Given a binary matrix whose elements are only 0 and 1, we need to print the rows which are duplicate of rows which are already present in the matrix.
Examples: 
 

Input : {1, 1, 0, 1, 0, 1},
    {0, 0, 1, 0, 0, 1},
    {1, 0, 1, 1, 0, 0},
    {1, 1, 0, 1, 0, 1},
    {0, 0, 1, 0, 0, 1},
    {0, 0, 1, 0, 0, 1}.

Output :
There is a duplicate row at position: 4 
There is a duplicate row at position: 5 
There is a duplicate row at position: 6 

 

This problem is mainly an extension of find unique rows in a binary matrix.
A Simple Solution is to traverse all rows one by one. For every row, check if it is present anywhere else. If yes print the row. 
Time complexity : O(ROW^2 x COL) 
Auxiliary Space : O(1)
Optimal solution using Trie Trie is an efficient data structure used for storing and retrieval of data where the character set is small.
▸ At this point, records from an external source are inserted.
Relaxed structures: TiNb3CN3

A uniaxial stress strained TiNb3CN3 along [11-20]. Positive strain is tensile. The atoms and the rest of the lattice relaxed, so that the only stress is the imposed one.

TiNb3CN3 (P3m1), -1.2% uniaxial strain along [11-20], relaxed in r2SCAN (VASP):
{"group": "Cm", "cell": {"a": 5.289, "b": 3.015, "c": 10.723, "beta": 90.17}, "sites": [["C", "2a", 0.0008, 0, 0.0083], ["N", "2a", 0.1641, 0.5, 0.7499], ["N", "2a", 0.3354, 0, 0.2471], ["N", "2a", 0.4997, 0.5, 0.4973], ["Nb", "2a", 0.1678, 0.5, 0.3731], ["Nb", "2a", 0.3315, 0, 0.6209], ["Nb", "2a", 0.332, 0, 0.8878], ["Ti", "2a", 0.1687, 0.5, 0.1155]]}

TiNb3CN3 (P3m1), -1.2% uniaxial strain along [11-20], relaxed in PBEsol (VASP):
{"group": "Cm", "cell": {"a": 5.239, "b": 2.986, "c": 10.687, "beta": 90.14}, "sites": [["C", "2a", 0.0007, 0, 0.0084], ["N", "2a", 0.1639, 0.5, 0.7504], ["N", "2a", 0.3356, 0, 0.2464], ["N", "2a", 0.4998, 0.5, 0.4974], ["Nb", "2a", 0.1678, 0.5, 0.3732], ["Nb", "2a", 0.3316, 0, 0.6207], ["Nb", "2a", 0.332, 0, 0.8878], ["Ti", "2a", 0.1686, 0.5, 0.1157]]}

TiNb3CN3 (P3m1), -2.4% uniaxial strain along [11-20], relaxed in r2SCAN (VASP):
{"group": "Cm", "cell": {"a": 5.296, "b": 2.978, "c": 10.785, "beta": 90.28}, "sites": [["C", "2a", 0.0017, 0, 0.0085], ["N", "2a", 0.1613, 0.5, 0.7507], ["N", "2a", 0.3375, 0, 0.246], ["N", "2a", 0.4995, 0.5, 0.4973], ["Nb", "2a", 0.1685, 0.5, 0.3721], ["Nb", "2a", 0.3301, 0, 0.6218], ["Nb", "2a", 0.331, 0, 0.8881], ["Ti", "2a", 0.1704, 0.5, 0.1155]]}

TiNb3CN3 (P3m1), -2.4% uniaxial strain along [11-20], relaxed in PBEsol (VASP):
{"group": "Cm", "cell": {"a": 5.248, "b": 2.95, "c": 10.744, "beta": 90.23}, "sites": [["C", "2a", 0.0014, 0, 0.0085], ["N", "2a", 0.1611, 0.5, 0.751], ["N", "2a", 0.3379, 0, 0.2455], ["N", "2a", 0.4996, 0.5, 0.4975], ["Nb", "2a", 0.1687, 0.5, 0.3723], ["Nb", "2a", 0.3302, 0, 0.6215], ["Nb", "2a", 0.3309, 0, 0.8881], ["Ti", "2a", 0.1702, 0.5, 0.1156]]}

TiNb3CN3 (P3m1), -3.6% uniaxial strain along [11-20], relaxed in r2SCAN (VASP):
{"group": "Cm", "cell": {"a": 5.306, "b": 2.942, "c": 10.839, "beta": 90.4}, "sites": [["C", "2a", 0.0025, 0, 0.0087], ["N", "2a", 0.1583, 0.5, 0.7512], ["N", "2a", 0.3398, 0, 0.2451], ["N", "2a", 0.4992, 0.5, 0.4974], ["Nb", "2a", 0.1694, 0.5, 0.3715], ["Nb", "2a", 0.3285, 0, 0.6224], ["Nb", "2a", 0.3301, 0, 0.8883], ["Ti", "2a", 0.1722, 0.5, 0.1154]]}

TiNb3CN3 (P3m1), -3.6% uniaxial strain along [11-20], relaxed in PBEsol (VASP):
{"group": "Cm", "cell": {"a": 5.26, "b": 2.914, "c": 10.793, "beta": 90.32}, "sites": [["C", "2a", 0.0021, 0, 0.0087], ["N", "2a", 0.1579, 0.5, 0.7515], ["N", "2a", 0.3405, 0, 0.2448], ["N", "2a", 0.4994, 0.5, 0.4975], ["Nb", "2a", 0.1697, 0.5, 0.3717], ["Nb", "2a", 0.3286, 0, 0.622], ["Nb", "2a", 0.3299, 0, 0.8883], ["Ti", "2a", 0.1719, 0.5, 0.1157]]}

TiNb3CN3 (P3m1), -3.6% uniaxial strain along [11-20], other dimensions held, relaxed in r2SCAN (VASP):
{"group": "Cm", "cell": {"a": 5.285, "b": 2.942, "c": 10.654, "beta": 90.0}, "sites": [["C", "2a", 0.0018, 0, 0.9912], ["N", "2a", 0.1587, 0.5, 0.2493], ["N", "2a", 0.3402, 0, 0.7544], ["N", "2a", 0.4995, 0.5, 0.5027], ["Nb", "2a", 0.1699, 0.5, 0.6275], ["Nb", "2a", 0.3287, 0, 0.3787], ["Nb", "2a", 0.3305, 0, 0.1121], ["Ti", "2a", 0.1706, 0.5, 0.8841]]}

TiNb3CN3 (P3m1), -3.6% uniaxial strain along [11-20], other dimensions held, relaxed in PBEsol (VASP):
{"group": "Cm", "cell": {"a": 5.235, "b": 2.914, "c": 10.622, "beta": 90.0}, "sites": [["C", "2a", 0.0015, 0, 0.9911], ["N", "2a", 0.1585, 0.5, 0.2489], ["N", "2a", 0.3406, 0, 0.7551], ["N", "2a", 0.4997, 0.5, 0.5027], ["Nb", "2a", 0.17, 0.5, 0.6275], ["Nb", "2a", 0.3289, 0, 0.3788], ["Nb", "2a", 0.3304, 0, 0.112], ["Ti", "2a", 0.1705, 0.5, 0.8839]]}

The searching complexity is optimal as key length. 
The solution approach towards the question is to first insert the matrix in the binary trie and then if the new added row is already present in the trie then we will now that it is a duplicate row 
 

C




// C++ program to find duplicate rows
// in a binary matrix.
#include<bits/stdc++.h>
 
const int MAX = 100;
 
/*struct the Trie*/
struct Trie
{
    bool leaf;
    Trie* children[2];
};
 
/*function to get Trienode*/
Trie* getNewTrieNode()
{
    Trie* node = new Trie;
    node->children[0] = node->children[1] = NULL;
    node->leaf = false;
    return node;
}
 
/* function to insert a row in Trie*/
bool insert(Trie*& head, bool* arr, int N)
{
    Trie* curr = head;
 
    for (int i = 0; i < N; i++)
    {
        /*creating a new path if it don not exist*/
        if (curr->children[arr[i]] == NULL)
            curr->children[arr[i]] = getNewTrieNode();
 
        curr = curr->children[arr[i]];
    }
 
    /*if the row already exist return false*/
    if (curr->leaf)
        return false;
 
    /* making leaf node tree and return true*/
    return (curr->leaf = true);
}
 
void printDuplicateRows(bool mat[][MAX], int M, int N)
{
    Trie* head = getNewTrieNode();
 
    /*inserting into Trie and checking for duplicates*/
    for (int i = 0; i < M; i++)
 
        // If already exists
        if (!insert(head, mat[i], N))
            printf("There is a duplicate row"
                  " at position: %d \n", i+1);
 
}
 
/*driver function to check*/
int main()
{
    bool mat[][MAX] =
    {
        {1, 1, 0, 1, 0, 1},
        {0, 0, 1, 0, 0, 1},
        {1, 0, 1, 1, 0, 0},
        {1, 1, 0, 1, 0, 1},
        {0, 0, 1, 0, 0, 1},
        {0, 0, 1, 0, 0, 1},
    };
 
    printDuplicateRows(mat, 6, 6);
    return 0;
}

Output: 
 

There is a duplicate row at position: 4 
There is a duplicate row at position: 5 
There is a duplicate row at position: 6 

Another approach without using Trie but does not work for large number of columns 
Another approach is be to convert the decimal equivalent of row and check if a new row has the same decimal equivalent then it is a duplicate row. It will not work if the number of columns is large .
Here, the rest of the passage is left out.